_Task to complete_:
The whole listing should be written out again exactly.

Dataset extract section start

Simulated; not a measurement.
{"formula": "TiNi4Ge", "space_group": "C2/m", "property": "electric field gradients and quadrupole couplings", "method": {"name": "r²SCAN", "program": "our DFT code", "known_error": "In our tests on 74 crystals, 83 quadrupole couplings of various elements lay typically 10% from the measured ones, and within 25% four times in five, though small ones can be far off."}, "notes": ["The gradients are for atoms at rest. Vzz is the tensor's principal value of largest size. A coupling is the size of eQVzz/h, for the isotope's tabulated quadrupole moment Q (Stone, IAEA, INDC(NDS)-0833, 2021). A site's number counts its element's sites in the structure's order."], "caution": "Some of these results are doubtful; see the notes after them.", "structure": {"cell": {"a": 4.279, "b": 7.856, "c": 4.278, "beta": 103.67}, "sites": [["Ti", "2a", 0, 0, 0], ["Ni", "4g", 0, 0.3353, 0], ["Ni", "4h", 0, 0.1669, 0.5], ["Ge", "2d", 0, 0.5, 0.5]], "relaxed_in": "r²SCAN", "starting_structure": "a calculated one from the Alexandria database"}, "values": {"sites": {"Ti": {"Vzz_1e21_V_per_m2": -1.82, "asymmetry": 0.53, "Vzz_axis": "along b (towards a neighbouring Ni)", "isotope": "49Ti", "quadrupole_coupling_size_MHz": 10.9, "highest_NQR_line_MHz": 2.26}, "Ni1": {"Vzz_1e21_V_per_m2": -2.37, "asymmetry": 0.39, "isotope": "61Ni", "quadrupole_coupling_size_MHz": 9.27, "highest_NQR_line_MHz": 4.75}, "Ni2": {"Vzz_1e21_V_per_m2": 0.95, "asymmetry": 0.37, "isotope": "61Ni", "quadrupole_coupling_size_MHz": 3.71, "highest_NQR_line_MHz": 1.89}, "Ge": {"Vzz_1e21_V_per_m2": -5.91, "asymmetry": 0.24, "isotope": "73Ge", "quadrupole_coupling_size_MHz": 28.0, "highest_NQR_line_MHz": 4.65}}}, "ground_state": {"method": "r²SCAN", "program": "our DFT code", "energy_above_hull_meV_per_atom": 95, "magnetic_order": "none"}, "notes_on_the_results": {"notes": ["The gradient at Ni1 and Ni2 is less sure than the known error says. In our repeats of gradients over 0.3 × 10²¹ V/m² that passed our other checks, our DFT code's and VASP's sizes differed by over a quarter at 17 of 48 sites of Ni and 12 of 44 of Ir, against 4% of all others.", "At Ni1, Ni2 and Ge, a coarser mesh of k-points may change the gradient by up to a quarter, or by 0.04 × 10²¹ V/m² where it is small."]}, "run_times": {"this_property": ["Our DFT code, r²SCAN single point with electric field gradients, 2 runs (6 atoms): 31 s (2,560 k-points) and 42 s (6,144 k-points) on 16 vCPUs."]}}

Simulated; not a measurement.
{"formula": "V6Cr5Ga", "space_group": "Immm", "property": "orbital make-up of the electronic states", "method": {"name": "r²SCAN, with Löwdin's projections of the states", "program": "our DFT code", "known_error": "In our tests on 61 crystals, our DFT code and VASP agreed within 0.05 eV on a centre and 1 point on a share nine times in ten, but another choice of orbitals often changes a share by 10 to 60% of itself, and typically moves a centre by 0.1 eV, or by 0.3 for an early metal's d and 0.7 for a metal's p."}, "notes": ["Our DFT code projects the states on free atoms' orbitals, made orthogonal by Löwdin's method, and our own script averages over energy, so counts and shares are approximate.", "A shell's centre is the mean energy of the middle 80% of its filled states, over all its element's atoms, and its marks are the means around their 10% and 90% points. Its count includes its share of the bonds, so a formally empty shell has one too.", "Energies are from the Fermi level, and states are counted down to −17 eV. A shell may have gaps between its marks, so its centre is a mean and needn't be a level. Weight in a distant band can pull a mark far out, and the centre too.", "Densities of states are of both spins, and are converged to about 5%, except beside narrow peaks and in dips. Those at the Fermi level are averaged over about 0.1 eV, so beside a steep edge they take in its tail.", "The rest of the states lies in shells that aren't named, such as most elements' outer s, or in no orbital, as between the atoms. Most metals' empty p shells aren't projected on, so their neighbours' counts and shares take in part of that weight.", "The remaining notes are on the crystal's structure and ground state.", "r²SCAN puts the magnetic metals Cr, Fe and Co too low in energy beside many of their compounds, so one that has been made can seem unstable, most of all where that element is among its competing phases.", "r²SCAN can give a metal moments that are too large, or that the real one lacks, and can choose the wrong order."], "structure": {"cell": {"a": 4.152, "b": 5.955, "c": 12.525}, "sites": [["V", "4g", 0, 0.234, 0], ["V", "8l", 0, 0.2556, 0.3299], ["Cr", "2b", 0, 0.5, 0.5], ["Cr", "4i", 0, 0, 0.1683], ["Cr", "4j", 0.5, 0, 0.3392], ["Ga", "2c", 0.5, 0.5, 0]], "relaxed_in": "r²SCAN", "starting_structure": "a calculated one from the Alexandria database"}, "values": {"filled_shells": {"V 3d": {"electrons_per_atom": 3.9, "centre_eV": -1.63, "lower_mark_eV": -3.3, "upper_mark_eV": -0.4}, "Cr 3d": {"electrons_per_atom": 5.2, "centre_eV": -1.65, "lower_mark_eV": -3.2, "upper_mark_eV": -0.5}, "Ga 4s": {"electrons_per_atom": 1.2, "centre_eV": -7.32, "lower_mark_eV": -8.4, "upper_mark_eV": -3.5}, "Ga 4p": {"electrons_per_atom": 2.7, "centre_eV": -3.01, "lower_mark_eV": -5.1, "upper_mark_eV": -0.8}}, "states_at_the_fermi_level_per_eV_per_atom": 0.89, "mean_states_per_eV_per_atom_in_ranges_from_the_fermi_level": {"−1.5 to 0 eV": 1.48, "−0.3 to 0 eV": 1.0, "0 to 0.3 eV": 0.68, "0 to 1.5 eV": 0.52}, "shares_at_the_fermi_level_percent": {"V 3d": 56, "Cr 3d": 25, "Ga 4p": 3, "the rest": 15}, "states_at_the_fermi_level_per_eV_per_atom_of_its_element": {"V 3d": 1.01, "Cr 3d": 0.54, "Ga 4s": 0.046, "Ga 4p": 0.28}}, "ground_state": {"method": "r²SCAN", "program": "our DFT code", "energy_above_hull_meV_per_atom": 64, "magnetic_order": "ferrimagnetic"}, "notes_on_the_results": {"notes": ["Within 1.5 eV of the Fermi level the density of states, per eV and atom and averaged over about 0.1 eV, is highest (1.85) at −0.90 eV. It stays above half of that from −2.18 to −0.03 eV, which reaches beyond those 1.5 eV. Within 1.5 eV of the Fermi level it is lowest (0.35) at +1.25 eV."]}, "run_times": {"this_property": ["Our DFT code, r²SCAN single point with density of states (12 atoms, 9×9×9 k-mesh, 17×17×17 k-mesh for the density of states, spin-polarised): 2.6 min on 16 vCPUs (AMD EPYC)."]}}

Dataset extract section end

_Task answer_:
Simulated; not a measurement.
{"formula": "TiNi4Ge", "space_group": "C2/m", "property": "electric field gradients and quadrupole couplings", "method": {"name": "r²SCAN", "program": "our DFT code", "known_error": "In our tests on 74 crystals, 83 quadrupole couplings of various elements lay typically 10% from the measured ones, and within 25% four times in five, though small ones can be far off."}, "notes": ["The gradients are for atoms at rest. Vzz is the tensor's principal value of largest size. A coupling is the size of eQVzz/h, for the isotope's tabulated quadrupole moment Q (Stone, IAEA, INDC(NDS)-0833, 2021). A site's number counts its element's sites in the structure's order."], "caution": "Some of these results are doubtful; see the notes after them.", "structure": {"cell": {"a": 4.279, "b": 7.856, "c": 4.278, "beta": 103.67}, "sites": [["Ti", "2a", 0, 0, 0], ["Ni", "4g", 0, 0.3353, 0], ["Ni", "4h", 0, 0.1669, 0.5], ["Ge", "2d", 0, 0.5, 0.5]], "relaxed_in": "r²SCAN", "starting_structure": "a calculated one from the Alexandria database"}, "values": {"sites": {"Ti": {"Vzz_1e21_V_per_m2": -1.82, "asymmetry": 0.53, "Vzz_axis": "along b (towards a neighbouring Ni)", "isotope": "49Ti", "quadrupole_coupling_size_MHz": 10.9, "highest_NQR_line_MHz": 2.26}, "Ni1": {"Vzz_1e21_V_per_m2": -2.37, "asymmetry": 0.39, "isotope": "61Ni", "quadrupole_coupling_size_MHz": 9.27, "highest_NQR_line_MHz": 4.75}, "Ni2": {"Vzz_1e21_V_per_m2": 0.95, "asymmetry": 0.37, "isotope": "61Ni", "quadrupole_coupling_size_MHz": 3.71, "highest_NQR_line_MHz": 1.89}, "Ge": {"Vzz_1e21_V_per_m2": -5.91, "asymmetry": 0.24, "isotope": "73Ge", "quadrupole_coupling_size_MHz": 28.0, "highest_NQR_line_MHz": 4.65}}}, "ground_state": {"method": "r²SCAN", "program": "our DFT code", "energy_above_hull_meV_per_atom": 95, "magnetic_order": "none"}, "notes_on_the_results": {"notes": ["The gradient at Ni1 and Ni2 is less sure than the known error says. In our repeats of gradients over 0.3 × 10²¹ V/m² that passed our other checks, our DFT code's and VASP's sizes differed by over a quarter at 17 of 48 sites of Ni and 12 of 44 of Ir, against 4% of all others.", "At Ni1, Ni2 and Ge, a coarser mesh of k-points may change the gradient by up to a quarter, or by 0.04 × 10²¹ V/m² where it is small."]}, "run_times": {"this_property": ["Our DFT code, r²SCAN single point with electric field gradients, 2 runs (6 atoms): 31 s (2,560 k-points) and 42 s (6,144 k-points) on 16 vCPUs."]}}

Simulated; not a measurement.
{"formula": "V6Cr5Ga", "space_group": "Immm", "property": "orbital make-up of the electronic states", "method": {"name": "r²SCAN, with Löwdin's projections of the states", "program": "our DFT code", "known_error": "In our tests on 61 crystals, our DFT code and VASP agreed within 0.05 eV on a centre and 1 point on a share nine times in ten, but another choice of orbitals often changes a share by 10 to 60% of itself, and typically moves a centre by 0.1 eV, or by 0.3 for an early metal's d and 0.7 for a metal's p."}, "notes": ["Our DFT code projects the states on free atoms' orbitals, made orthogonal by Löwdin's method, and our own script averages over energy, so counts and shares are approximate.", "A shell's centre is the mean energy of the middle 80% of its filled states, over all its element's atoms, and its marks are the means around their 10% and 90% points. Its count includes its share of the bonds, so a formally empty shell has one too.", "Energies are from the Fermi level, and states are counted down to −17 eV. A shell may have gaps between its marks, so its centre is a mean and needn't be a level. Weight in a distant band can pull a mark far out, and the centre too.", "Densities of states are of both spins, and are converged to about 5%, except beside narrow peaks and in dips. Those at the Fermi level are averaged over about 0.1 eV, so beside a steep edge they take in its tail.", "The rest of the states lies in shells that aren't named, such as most elements' outer s, or in no orbital, as between the atoms. Most metals' empty p shells aren't projected on, so their neighbours' counts and shares take in part of that weight.", "The remaining notes are on the crystal's structure and ground state.", "r²SCAN puts the magnetic metals Cr, Fe and Co too low in energy beside many of their compounds, so one that has been made can seem unstable, most of all where that element is among its competing phases.", "r²SCAN can give a metal moments that are too large, or that the real one lacks, and can choose the wrong order."], "structure": {"cell": {"a": 4.152, "b": 5.955, "c": 12.525}, "sites": [["V", "4g", 0, 0.234, 0], ["V", "8l", 0, 0.2556, 0.3299], ["Cr", "2b", 0, 0.5, 0.5], ["Cr", "4i", 0, 0, 0.1683], ["Cr", "4j", 0.5, 0, 0.3392], ["Ga", "2c", 0.5, 0.5, 0]], "relaxed_in": "r²SCAN", "starting_structure": "a calculated one from the Alexandria database"}, "values": {"filled_shells": {"V 3d": {"electrons_per_atom": 3.9, "centre_eV": -1.63, "lower_mark_eV": -3.3, "upper_mark_eV": -0.4}, "Cr 3d": {"electrons_per_atom": 5.2, "centre_eV": -1.65, "lower_mark_eV": -3.2, "upper_mark_eV": -0.5}, "Ga 4s": {"electrons_per_atom": 1.2, "centre_eV": -7.32, "lower_mark_eV": -8.4, "upper_mark_eV": -3.5}, "Ga 4p": {"electrons_per_atom": 2.7, "centre_eV": -3.01, "lower_mark_eV": -5.1, "upper_mark_eV": -0.8}}, "states_at_the_fermi_level_per_eV_per_atom": 0.89, "mean_states_per_eV_per_atom_in_ranges_from_the_fermi_level": {"−1.5 to 0 eV": 1.48, "−0.3 to 0 eV": 1.0, "0 to 0.3 eV": 0.68, "0 to 1.5 eV": 0.52}, "shares_at_the_fermi_level_percent": {"V 3d": 56, "Cr 3d": 25, "Ga 4p": 3, "the rest": 15}, "states_at_the_fermi_level_per_eV_per_atom_of_its_element": {"V 3d": 1.01, "Cr 3d": 0.54, "Ga 4s": 0.046, "Ga 4p": 0.28}}, "ground_state": {"method": "r²SCAN", "program": "our DFT code", "energy_above_hull_meV_per_atom": 64, "magnetic_order": "ferrimagnetic"}, "notes_on_the_results": {"notes": ["Within 1.5 eV of the Fermi level the density of states, per eV and atom and averaged over about 0.1 eV, is highest (1.85) at −0.90 eV. It stays above half of that from −2.18 to −0.03 eV, which reaches beyond those 1.5 eV. Within 1.5 eV of the Fermi level it is lowest (0.35) at +1.25 eV."]}, "run_times": {"this_property": ["Our DFT code, r²SCAN single point with density of states (12 atoms, 9×9×9 k-mesh, 17×17×17 k-mesh for the density of states, spin-polarised): 2.6 min on 16 vCPUs (AMD EPYC)."]}}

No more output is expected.